While it might seem more than a little outside my usual content area, I found a lot to really love in Dreaming of More for the Next Generation: Lifetime Faith Ignited by Family Ministry. New from Michelle Anthony, RockHarbor Church’s Family Ministry Architect, Dreaming of More grabbed my attention from the first few pages.
One of the aspects of Dreaming of More that grabbed my attention away is that this is a book written by a practitioner, a seasoned veteran of children’s ministry, who arrived at the 12 year mark and at the moment when many would begin doing workshops and conferences on how to do it…dreamed of more.
I loved this account because Anthony saw the fruit of 12 years and instead of settling for the status quo, went back to the drawing board on a quest to discover a better solution. What developed was a family ministry concept that I think you’re going to find compelling no matter what strategy or system you’re currently using.

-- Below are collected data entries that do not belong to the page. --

Monoclinic KPN5O2 from first principles

This crystal was built from KCN5O2 (P21/c) by replacing C by P.

Structure relaxed by PBEsol in our DFT code.

Computing times, on virtual CPUs of a shared AMD EPYC server
Method | k-points | One run
PBEsol (our DFT code) | 7×3×4 | 2 min on 2 CPUs
r2SCAN (VASP) | 7×3×4 | not given
HSE06 (our DFT code) | 3×1×2 | 57 s on 2 CPUs
HSE12 (our DFT code) | 3×1×2 | 68 s on 2 CPUs
One run is the wall time to compute the 36-atom cell from scratch, at fixed geometry with those k-points, plus any analysis of its bands, orbitals and charges, which differs between methods.

An atom moved by 1.4 Å as the cell relaxed, so its bonds may not be those that it was built with. The cell's proportions changed by 37% as it relaxed. The formation energy's elemental references include orthorhombic P.

data_KPN5O2
_symmetry_space_group_name_H-M 'P21/c'
_symmetry_Int_Tables_number 14
_cell_length_a 5.11
_cell_length_b 13.95
_cell_length_c 8.314
_cell_angle_alpha 90
_cell_angle_beta 103.51
_cell_angle_gamma 90
loop_
_atom_site_label
_atom_site_fract_x
_atom_site_fract_y
_atom_site_fract_z
P1 0.0029 0.8383 0.1151
N1 0.3121 0.3778 0.3739
N2 0.429 0.3127 0.303
N3 0.2803 0.232 0.2581
N4 0.0446 0.2328 0.2925
N5 0.1767 0.9143 0.3227
O1 0.2045 0.0005 0.2998
O2 0.7829 0.3756 0.0431
K1 0.6515 0.0901 0.2041

K has 4 N at 2.80 to 3.05 and 3 O at 2.78 to 3.02 Å; P has 3 N at 1.70 to 2.04 Å.

At 0 K, PBEsol finds no imaginary vibration at the zone centre.

Property | PBEsol
Formation energy (eV/atom) | −0.108
Volume per atom (Å³) | 16.01
Bulk modulus (GPa) | 12
Shear modulus (GPa) | 5
Debye temperature from elasticity (K) | 212
Highest TO phonon at Γ (cm⁻¹) | 1541

It has no band gap in PBEsol. Local-orbital PBEsol in the program SIESTA disagrees on the formation energy, giving −0.276 eV/atom. The machine-learned potential MACE-MPA-0 has no result, as it relaxes the crystal to another structure.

AgTlSe2 (I41/amd)

This crystal was built from AgInSe2 (P3m1; itself made from CdSe by substitution) by replacing In by Tl, then relaxing it anew from a structure of space group I41/amd.

VASP relaxed the cell in PBEsol, with PBE PAW potentials (Se, Ag, Tl_d), a 450 eV cutoff, Gaussian smearing of 0.1 eV. A copy was also relaxed with the machine-learned potential PET-OMat-S.

Computing times, on virtual CPUs of a shared server
Method | k-points | One run
PBEsol (VASP) | 9×9×9 | 2.4 min on 2 CPUs
PET-OMat-S | n/a | under 1 s on 1 CPU
One run is the wall time to compute the 8-atom cell from scratch, at fixed geometry with those k-points, plus any analysis of its bands, orbitals and charges, which differs between methods.

A machine-learned potential finds that this structure, once disturbed, distorts and gains at least 32 meV per atom. The density of states is a broadened average over interpolated bands, and can be 20% or more from the value at the Fermi level itself.

The crystal is tetragonal (I41/amd). Its primitive cell in fractional coordinates:
a, b, c = 6.935, 6.935, 6.935 Å; α, β, γ = 131.92°, 131.92°, 70.36°
Se 0.7372 0.7372 0
Se 0.4872 0.9872 0.5
Se 0.2628 0.2628 0
Se 0.0128 0.5128 0.5
Ag 0.25 0.75 0.5
Ag 0.5 0.5 0
Tl 0 0 0
Tl 0.75 0.25 0.5

Property | Method and value
Formation energy (eV/atom) | PBEsol gives −0.129, PET-OMat-S gives −0.125
Volume per atom (Å³) | PBEsol gives 22.62, PET-OMat-S gives 24.10
Bulk modulus (GPa) | PET-OMat-S gives 49
Density of states at E_F (states/eV per atom) | PBEsol gives 0.56

It has no band gap in PBEsol, and the states at the Fermi level are mainly Se p and Ag d.

At 0 K, PET-OMat-S finds it unstable, with imaginary vibration in a supercell of 64 atoms (down to 74i cm⁻¹). In PBEsol another structure, of space group I-42d, lies 21 meV/atom lower.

Crystal record: Na3FeAs2 (Ibam)

The starting structure is that of Na3AlAs2 (Ibam), with Al replaced by Fe.

VASP relaxed the atoms and the lattice in PBE, with PBE PAW potentials (Na_pv, Fe_pv, As), a 520 eV cutoff, Gaussian smearing of 0.1 eV and 5×5×5 k-points along the computed cell's own vectors. The spins are collinear and spin–orbit coupling is left out, so no moment has an orbital part. An atom's moment is the part within a sphere round it, so the atoms' moments needn't add up to the cell's. In a test, such moments on V to Ni lay typically 0.2 to 0.4 μB from measured ordered moments. In a test, a search of spin orders like the one below ended with antiparallel spins for three in four known antiferromagnets, and with parallel ones for seven in eight ferromagnets.

Computing times, on virtual CPUs of a shared Intel Xeon server
Method | k-points | Work | Runs | Total CPU time
PBE (VASP) | 5×5×5 | 1 cell of 24 atoms, relaxed | 11 | 11 h
A total includes any relaxation, mostly from another method's geometry, and further runs for band edges, spin states, other properties or references, whose cells and meshes can differ.

The PBE formation energy is against the pure elements, each relaxed by the same method, and has no fitted corrections. In a test on known compounds, such values lay typically 0.05 eV per atom from measured enthalpies, and over 0.18 in one case of ten. It doesn't show whether the crystal is stable against other compounds.

The crystal is orthorhombic (Ibam). Its 24-atom cell in extended XYZ format, in Å:
24
Lattice="0 0 -5.9136 3.5063 -6.7269 -2.9568 -10.5186 -6.727 2.9568" pbc="T T T"
Na -4.852 -9.202 0
Na -5.666 -10.979 -2.957
Na 2.16 -4.252 -2.957
Na -2.16 -9.202 -2.957
Na -7.012 -6.727 -1.478
Na -7.012 -6.727 1.478
Na -1.346 -2.475 -2.957
Na -2.16 -4.252 -5.914
Na -4.852 -4.252 -2.957
Na -9.173 -9.202 -2.957
Na 0 -6.727 -1.478
Na 0 -6.727 -4.435
Fe 0 0 -1.478
Fe 0 0 -4.435
Fe -3.506 -6.727 -4.435
Fe -3.506 -6.727 -1.478
As -4.883 -8.099 -2.957
As -5.635 -12.082 -5.914
As -4.883 -5.355 0
As -9.142 -8.099 0
As -1.377 -1.372 0
As -2.129 -5.355 -2.957
As 2.129 -5.355 -5.914
As -2.129 -8.099 -5.914

Spin moments in μB, in the same order of atoms:
PBE: 0.00 0.00 0.00 0.00 0.00 0.00 0.00 0.00 0.00 0.00 0.00 0.00 2.86 −2.86 −2.86 2.86 0.00 0.00 0.00 0.00 0.00 0.00 0.00 0.00

Net spin moment of the 24-atom cell: PBE gives 0.00 μB
Formation energy: PBE gives −0.331 eV/atom
Volume: PBE gives 23.25 Å³ per atom

In PBE the state given has antiparallel spins that cancel, and a gap at the computed k-points. Its spins started with sizes of 3 μB on Fe. The cell was doubled to hold this order. The crystal was first relaxed from a start with parallel spins, and two other patterns of signs were then tried at that geometry. The lower lay 158 meV per atom of Fe below the first state, so it was relaxed in its turn and is the one given. The first had parallel spins, with a net moment of 11.75 μB for this cell. An order that wasn't tried may lie lower. The relaxation kept the symmetry of the atoms and their starting spins. Any distortions of under 0.02 Å were then averaged out.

CuRu3 (R-3m)

This crystal was derived from CuAl3 (R-3m; itself made from Al by substitution) by replacing Al by Ru.

We optimised the atoms and lattice with plane-wave PBEsol in VASP, keeping the symmetry. For comparison we relaxed it with the machine-learned potential SevenNet-l3i5.

Computing times, on virtual CPUs of a shared server
Method | k-points | One run
PBEsol (VASP) | 14×14×14 | 3.4 min on 1 CPU
rSCAN (VASP) | 14×14×14 | 6.6 min on 6 CPUs
SevenNet-l3i5 | n/a | under 1 s on 1 CPU
One run is the wall time to compute the 4-atom cell from scratch, at fixed geometry with those k-points, plus any analysis of its bands, orbitals and charges, which differs between methods.

The density of states is a broadened average over interpolated bands, and can be 20% or more from the value at the Fermi level itself. The Fermi velocity is from interpolated bands, which at times puts it 10 to 20% too low.

data_CuRu3
_symmetry_space_group_name_H-M 'R-3m'
_symmetry_Int_Tables_number 166
_cell_length_a 2.652
_cell_length_b 2.652
_cell_length_c 25.743
_cell_angle_alpha 90
_cell_angle_beta 90
_cell_angle_gamma 120
loop_
_atom_site_label
_atom_site_fract_x
_atom_site_fract_y
_atom_site_fract_z
Ru1 0 0 0.2506
Ru2 0 0 0
Cu1 0 0 0.5

Property | PBEsol | SevenNet-l3i5
Formation energy (eV/atom) | 0.186 | 0.169
Volume per atom (Å³) | 13.07 | 13.83
Bulk modulus (GPa) | n/a | 298
Density of states at E_F (states/eV per atom) | 0.89 | n/a
Mean Fermi velocity (10⁵ m/s) | 5.0 | n/a

It has no band gap in PBEsol, and the states at the Fermi level are mainly Ru d.

At 0 K, SevenNet-l3i5 finds no imaginary vibration in a supercell of 64 atoms. In PBEsol it is unstable against its elements.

Chapter two establishes the foundational ideas of family ministry; what Anthony refers to as the seven pillars of family ministry. This alone was eye-opening for me and I immediately saw the tremendous potential for application in my own work. The following chapters thoroughly flesh out the essence of the ideas, at the very least provoking thoughtful conversation and a framework for the kinds of discussions that lead to a new paradigm.
The seven pillars she’s identified are:
- Family Is Primary: “Practical examples of how to awaken and equip the parents in your ministry.”
- Spiritual Formation Is Our Goal: Unpacking “a basic definition of spiritual formation that will give you a framework for transformational ministry” and looking at “things that can thwart transformation from reaching maturity.”
- The Holy Spirit Is Our Teacher: Giving you “greater understanding of how the Holy Spirit can work in your ministry and the individual lives of your children, and how they can learn to hear from God and respond accordingly.”
- Scripture Is Our Authority: “Offers practical examples of how to allow children opportunities to put their faith into action.”
- The Big God Story: Discovering “the awe-inspiring strength of a generation that understands the entire gospel from beginning to end, that is awake to a story that still being written and the part they can play in it.”
- God Is Central: “Creating traditions for the sake of remembering and celebrating.” ”Cultivating a heart of worship as response to God.”
- Ministry Support: Helping you “lead in a season of change while providing volunteer and staff development toward your goal.”
Another aspect that I really found helpful was the ministry assessment at the end of each chapter; making this book a great choice for forward thinking ministries who are looking for resources that can engage both staff and volunteers in the challenge of re-imagining family ministry.
I really like the approach of this book and came away with many new insights into the challenges and opportunities of family ministry. If you’re in the business of families and spiritual formation, I highly recommend Dreaming of More.